Democrats say the decline in refunds proves the TCJA did not benefit the middle class.
But that doesn’t tell the whole story.
Taxes for middle-income Americans fell on average in 2018, according to multiple analyses.
Financial experts also said the size of a refund is not indicative of the size of a person’s tax bill.
Prominent Democrats are blasting the GOP’s massive tax reform law over reports indicating the average Americans’ tax refund is slipping. But the fresh line of attack against the tax code overhaul isn’t telling the whole story.
The new argument comes after IRS data released on Friday showed the average tax refund in the first week of the 2019 tax filing season was down 8% from the year before, to $1,865. The total number of refunds also fell 24% from last year.
High-ranking Democrats jumped on the decline as proof the GOP tax law, called the Tax Cuts and Jobs Act (TCJA), was not a boon for the middle class like President Donald Trump and Republican leaders promised.
“The average tax refund is down about $170 compared to last year. Let’s call the President’s tax cut what it is: a middle-class tax hike to line the pockets of already wealthy corporations and the 1%,” Sen. Kamal Harris, who recently announced a run for the 2020 Democratic nomination, tweeted Monday.
House Speaker Nancy Pelosi also cited a slew of stories from news outlets that reported the slide in refund size as a way to criticize the TCJA.

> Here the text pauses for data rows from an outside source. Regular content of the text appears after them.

Task: estimate the ML-r2SCAN meta-GGA result for a dilute Si solute in Ag in Fm-3m.
Answer: heat of solution ΔH_sol from the pure element 0.88 eV

Task: estimate the ML-r2SCAN meta-GGA result for Sr in dilute solid solution in Nb.
Answer: heat of solution ΔH_sol from the pure element 3.37 eV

Estimates, from a fitted model

Columns: ML-estimated band gap [electronvolts]; ML-estimated high-frequency permittivity
AlAs7Ga2Sr6: 1.03 8.8
RuSe4Sn: 0.74 13.3
BaLa2NiO5: 2.33 4.41
Cs2P2S6Sn: 2.78 4.57
Ca3Cl2Co2O5: 1.78 4.29
K3Nb2HoO8: 4.75 3.22
Al3Bi9S2Se20: 0.89 12.3
Sn0.01Ge0.99Te: 0.65 40.7
CsO4PSn: 4.22 3.05
PPd4S3: 1.46 9.6
BiHO12V4: 2.15 4.96
HgZrS3: 1.82 7.8
AlNa3O3: 4.65 2.40
Sn0.44Ge0.56S: 1.37 11.5
CaH8C2S1.75Se0.25N2O4: 4.18 2.83
Na18Mn3In4SnSe19: 2.17 4.71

“Once again, American families are feeling the reality behind the empty promises of the GOP Tax Scam,” Pelosi said in a release.
But while the decline of refunds is drawing the ire of many Americans, the line of attack by the Democrats is missing some key context.
The most glaring error is Harris’ claim that the lower refunds prove that middle class families are paying more in taxes, or received a “hike.” According to most tax experts, a sizeable majority of American households making $100,000 or less are getting a tax decrease this year.
According to the conservative-leaning Tax Foundation, 80% of all households received a tax bill cut in 2018. Those in the middle quintile of income earners saw an increase to their after-tax income of 1.6% on average for the year.
Similarly, the nonpartisan Tax Policy Center estimated the middle quintile of earners would also see a 1.6% after-tax income increase and an average tax cut of $930 per tax unit.
This isn’t to say every single household in the middle class received a tax cut.
According to the TPC, around 7.3% of tax units in the middle income quintile saw a tax increase due to the elimination of certain tax credits and deductions. But the think tanks also estimated that more than 91% of middle income taxpayers saw a cut.